The UK government, mobile phone operators and card payments players have agreed on a set of guidelines aimed at preventing criminals from abusing stolen phones equipped to make NFC-based debit, credit or prepaid card payments.
"In an effort to design out opportunities for crime and reduce harm to consumers the government has been working with industry to ensure the technology builds in tough security measures at the earliest stages," says the Home Office. "Working with the government, the mobile phone and banking industry have agreed to a set of guidelines. They have committed to ensuring consumers are not put at an increased risk due to the development of this technology, especially young people who are often the earliest adopters of technology and suffer from disproportionate risk."
The guidelines cover:
- Ensuring contactless payment functions, SIM cards and phones will be disabled as soon as possible once a contactless payment mobile phone is reported lost or stolen
- Any transactions above the maximum contactless payment value (currently £10) will require verification, such as a pin code, similar to the current guidelines that underpin existing contactless card payment schemes. Additional security such as pin codes will also be required if more than a certain number of low-value transactions are carried out in quick succession
- any customer who signs up for a contactless payment phone will be encouraged to add their details on the National Mobile Property Register to make it easier for stolen phones to be identified and recovered.
"These guidelines are an important step forward in protecting the public from criminals," says Home Office minister Alan Campbell. "I am pleased that the mobile and banking industries have worked with us to ensure that the public are protected at the earliest opportunity."
"This technology is an exciting new development but we must continue to work together to reduce any new opportunities for criminals to profit from mobile theft," the minister continued. "As new technologies like this develop we aim to consider where safeguards can be incorporated at the drawing board stage."

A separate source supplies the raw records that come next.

Simulation summary

Q: What does PW91 give for orthorhombic ZrTiC2 (space group Pmmn, orthorhombic) (remark: doubtful: it includes the strain energy of another functional's geometry)?
A: The formation energy is -0.87 eV per atom.

Q: What does PET-OMAD-S (machine-learned potential) give for orthorhombic TiRuNi2Si8 (space group Cmmm, orthorhombic) (8 GPa)?
A: The volume is 13.4 Å³ per atom.

Task: estimate the rev-vdW-DF2 result for rhombohedral GePb2C2 (space group R3m, rhombohedral).
Answer: density of states within about 0.2 eV of the Fermi level 0.364 states/eV per atom

Q: What does PBE+U give for MnCo2Zn7O10 (space group P3m1)?
A: The net magnetic moment is 0.25 μB per atom.

Q: What does LAK give for Ru3RhAl4 (space group Im-3m) (remark: doubtful)?
A: The density of states within about 0.4 eV of the Fermi level is 0.577 states/eV per atom.

Task: estimate the r²SCAN result for cubic MgCdIn4S8 (space group F-43m, cubic).
Answer: volume 22.9 Å³ per atom

Task: estimate the WC result for rhombohedral CuTiO2 (space group R-3m, rhombohedral) (remark: without LO-TO splitting).
Answer: highest zone-center phonon frequency 682 cm⁻¹

Task: estimate the PET-OMat-S (machine-learned potential) result for monoclinic TaW7 (space group P2/m, monoclinic) (uniaxial strain ∥ [001]: -2.25%).
Answer: energy relative to the unstrained cell 8.968 meV/atom and uniaxial stress, positive in tension -7.879 GPa

Q: What does HSE03 give for a sheet of ReSSe (remark: doubtful: this k-mesh is coarse for a metal)?
A: The work function is 4.57 eV.

Task: estimate the r2SCAN+D3(BJ) result for tetragonal SnZnO2 (space group P4mm, tetragonal) (4 GPa).
Answer: lattice constant a 3.817 Å, lattice constant c 11.56 Å, density 6.394 g/cm³, mean distance to the nearest neighbour 2.073 Å, shortest distance from Sn to its first shell of neighbours 2.197 Å and longest distance from Sn to its first shell of neighbours 2.231 Å

Task: estimate the SevenNet-l3i5 (machine-learned potential) result for trigonal BeCu3O4 (space group P3m1, trigonal).
Answer: lowest optical phonon at the zone centre (negative if imaginary) 29.07 cm⁻¹

Task: estimate the r2SCAN0 result for rhombohedral lithium bismuthate (space group R-3, rhombohedral) (at the lattice parameters of LiNbO3).
Answer: calculated smallest direct gap 4.199 eV
As measured, unstrained LiBiO3 (Pccn) has an optical gap of 1.7 eV (diffuse reflectance).

Task: estimate the SevenNet-l3i5 (machine-learned potential) result for trigonal ScGaN2 (space group P3m1, trigonal).
Answer: formation energy -1.03 eV per atom

Task: estimate the GGA-PBE result for monoclinic HfTi3Ge2Si6 (space group P2, monoclinic) (12 GPa).
Answer: calculated band gap 0.00 eV

Task: estimate the LAK result for cubic Cs2RbAsBr6 (space group Fm-3m, cubic) ((001) biaxial strain, ε = +1.5%).
Answer: mean electron effective mass 0.52 electron masses

Q: What does GGA-PBE give for monoclinic ScAlSi2O7 (space group C2, monoclinic) (remark: doubtful: it includes the strain energy of another functional's geometry)?
A: The formation energy is -2.97 eV per atom.

Q: What does MACE-MPA-0 (machine-learned potential) give for monoclinic Au5Cu3Sn8 (space group C2/m, monoclinic)?
A: The lowest optical phonon at the zone centre (negative if imaginary) is 26.20 cm⁻¹.

Task: estimate the r²SCAN result for alpha-Ti3C2Si (ε = +1% along [1-100], all other strain components zero).
Answer: calculated band gap 0.00 eV
Measurements on unstrained Ti3C2Si (P63/mmc) find a band gap of 0 eV (a metal, no gap).

Task: estimate the MACE-MPA-0 (machine-learned potential) result for tetragonal SrPbRu2O6 (space group I-42m, tetragonal).
Answer: volume 12.7 Å³ per atom

Task: estimate the GGA-PBEsol result for monoclinic HfW2MoO8 (space group P2/m, monoclinic).
Answer: mean distance from the Mo site to its 6 nearest neighbours 2.048 Å

Task: estimate the GGA-PBE result for rhombohedral TaSi7C8 (space group R3m, rhombohedral).
Answer: density 4.475 g/cm³, mean distance to the nearest neighbour 1.913 Å, lattice constant a 3.127 Å, lattice constant c 62.28 Å and mean distance from the Ta site to its 4 nearest neighbours 2.073 Å

Task: estimate the GGA-PBEsol result for cubic nickel indium sulfide (space group Fd-3m, cubic) (uniaxial strain ∥ [111]: -2.25%).
Answer: lattice constant a 10.34 Å, density 5.006 g/cm³, mean distance to the nearest neighbour 2.315 Å, shortest distance from S to its first shell of neighbours 2.189 Å, longest distance from S to its first shell of neighbours 2.206 Å and mean transverse strain 0.715 %
Experimentally, unstrained NiIn2S4 (spinel, Fd-3m) has a = 10.464 Å and a density of 4.71 g/cm³ (298 K).

Task: estimate the GGA-PBE result for rhombohedral Au6CdZrSe6 (space group R3, rhombohedral).
Answer: volume 27.0 Å³ per atom

Task: estimate the SCAN result for TiVO4 (space group Pmn21).
Answer: largest spin moment on one atom 0.932 μB

Q: What does DFT-LDA give for rhombohedral SnSi3 (space group R-3m, rhombohedral)?
A: The volume is 24.2 Å³ per atom.

Q: What does r²SCAN give for β-potassium carbonate (space group C2/c, monoclinic) (uniaxial strain ∥ [010]: +1%)?
A: The longest distance from O to its first shell of neighbours is 1.298 Å and the mean transverse strain is -0.376 %.

Q: What does GGA-PBE give for trigonal W2Ta (space group P-3m1, trigonal) (at the lattice parameters of W2Mo)?
A: The density of states within about 0.2 eV of the Fermi level is 0.422 states/eV per atom.

Task: estimate the PET-OMat-S (machine-learned potential) result for hexagonal CoFe (space group P-6m2, hexagonal).
Answer: formation energy 0.07 eV per atom

Task: estimate the GGA-PBEsol result for Ti3Mo3SiGe2 (space group P-62m).
Answer: volume 15.3 Å³ per atom

Q: What does GGA-PBE give for CoNi3Si8 (space group C2/m) (+1.5% uniaxial strain along [010], other dimensions held)?
A: The density of states within about 0.4 eV of the Fermi level is 0.201 states/eV per atom.

Q: What does optB86b-vdW give for tetragonal SrPbNb2O6 (space group P4/mmm, tetragonal) ((001) biaxial strain, ε = +3%)?
A: The density of states within about 0.2 eV of the Fermi level is 0.334 states/eV per atom, the energy relative to the unstrained cell is 25.21 meV/atom and the mean in-plane stress, positive in tension is 9.896 GPa.

Task: estimate the DFT-LDA result for ZrNbN2 (space group P4/mmm).
Answer: density 8.034 g/cm³, mean distance to the nearest neighbour 2.221 Å, lattice constant a 3.142 Å, lattice constant c 4.441 Å and shortest distance from Nb to another atom 2.221 Å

"We have welcomed the opportunity to engage in discussions with the Home Office, the mobile phone industry, Visa and MasterCard at this early stage, to ensure that principles around customer protection are agreed across the board," added Paul Marsh, director of The UK Cards Association. "The payments industry is sensitive to customer concerns' about security and has always set high standards for its products; any new payment solutions will be developed with precisely this in mind."